• _Text under study_
========================
The purpose of the hardware trace facility is to collect hardware
traces from a trace source within the processor and then store the
traces in a predefined memory location.
[0011] As used herein, the term "processor" means a central
processing unit (CPU) on a single chip, e.g. a chip formed using a
single piece of silicon. A processor includes one or more processor
cores and other processing units such as a memory controller, cache
controller, and the system memory that is coupled to the memory
controller.
[0012] This captured trace data may be recorded in the hardware
trace facility and/or within another memory. The term "in-memory
tracing" means storing the trace data in part of the system memory
that is included in the processor that is being traced.
[0013] One of the traces that can be captured is a trace of the
traffic on the system bus, also called the fabric. Each packet of
data that is transmitted by the system bus includes identifying
information in the packet. The identifying information is typically
stored in an address tag in each packet. The information identifies
the destination address, source address, size of the data,
processor that sent the packet, the node in which the processor is
located that sent the packet, and type of data included in the
packet, such as whether the data is a "request" or a "response". In
addition, other identifying information may be included.
[0014] In some known systems, the fabric bus includes even cycles
and odd cycles. Some processors in these systems may transmit data
during only one type of cycle or during both cycles. For example, a
processor A might use only the even cycles while another processor,
processor B, uses only the odd cycles. Thus, one system might
include three processors that transmit data during both even and
odd cycles and three processors that transmit data during only the
odd cycles.
========================
• _Problem to work on_
According to the text under study, where in each packet is the identifying information typically stored?
========================
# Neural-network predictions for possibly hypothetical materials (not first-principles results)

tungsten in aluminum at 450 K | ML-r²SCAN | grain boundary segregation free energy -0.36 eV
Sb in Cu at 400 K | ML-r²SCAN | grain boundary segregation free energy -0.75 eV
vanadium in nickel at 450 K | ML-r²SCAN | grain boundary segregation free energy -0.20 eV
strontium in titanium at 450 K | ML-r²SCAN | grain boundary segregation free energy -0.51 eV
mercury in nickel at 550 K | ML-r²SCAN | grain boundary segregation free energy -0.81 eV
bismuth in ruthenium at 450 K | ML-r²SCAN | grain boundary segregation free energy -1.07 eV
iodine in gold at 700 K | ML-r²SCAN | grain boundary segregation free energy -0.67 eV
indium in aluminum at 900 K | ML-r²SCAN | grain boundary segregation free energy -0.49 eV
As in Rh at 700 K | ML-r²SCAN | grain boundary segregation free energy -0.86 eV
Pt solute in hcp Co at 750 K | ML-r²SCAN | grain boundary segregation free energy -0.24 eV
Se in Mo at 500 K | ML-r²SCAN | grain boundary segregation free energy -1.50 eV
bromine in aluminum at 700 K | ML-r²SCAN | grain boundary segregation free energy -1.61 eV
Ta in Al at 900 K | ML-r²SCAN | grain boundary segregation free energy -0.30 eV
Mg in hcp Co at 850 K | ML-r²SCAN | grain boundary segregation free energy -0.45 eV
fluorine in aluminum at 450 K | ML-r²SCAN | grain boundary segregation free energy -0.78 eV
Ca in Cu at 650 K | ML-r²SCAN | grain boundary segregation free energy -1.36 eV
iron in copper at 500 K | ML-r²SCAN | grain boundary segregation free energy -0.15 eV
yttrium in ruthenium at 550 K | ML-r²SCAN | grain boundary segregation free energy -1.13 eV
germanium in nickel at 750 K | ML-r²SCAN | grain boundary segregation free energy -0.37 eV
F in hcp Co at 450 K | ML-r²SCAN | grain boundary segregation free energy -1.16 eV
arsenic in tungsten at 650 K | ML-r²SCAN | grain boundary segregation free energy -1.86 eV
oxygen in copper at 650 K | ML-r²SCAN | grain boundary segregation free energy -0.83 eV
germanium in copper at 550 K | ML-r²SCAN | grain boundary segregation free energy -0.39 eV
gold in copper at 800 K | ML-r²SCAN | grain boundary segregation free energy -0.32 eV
========================
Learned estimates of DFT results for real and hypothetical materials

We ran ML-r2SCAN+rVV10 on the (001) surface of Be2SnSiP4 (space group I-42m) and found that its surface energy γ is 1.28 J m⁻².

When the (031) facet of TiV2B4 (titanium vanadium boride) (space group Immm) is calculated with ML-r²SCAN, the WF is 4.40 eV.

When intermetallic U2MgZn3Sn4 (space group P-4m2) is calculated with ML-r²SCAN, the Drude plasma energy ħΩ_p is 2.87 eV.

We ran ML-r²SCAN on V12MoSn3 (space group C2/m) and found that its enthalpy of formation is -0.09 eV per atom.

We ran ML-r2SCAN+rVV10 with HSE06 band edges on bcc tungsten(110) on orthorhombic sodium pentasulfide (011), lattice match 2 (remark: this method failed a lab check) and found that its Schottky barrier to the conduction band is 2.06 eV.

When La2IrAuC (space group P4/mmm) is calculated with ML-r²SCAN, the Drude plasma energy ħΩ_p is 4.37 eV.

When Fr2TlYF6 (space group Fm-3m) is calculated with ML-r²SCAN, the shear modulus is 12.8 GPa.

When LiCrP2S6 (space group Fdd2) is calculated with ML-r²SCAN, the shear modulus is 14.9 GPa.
========================
• _Result of the exercise_
In an address tag.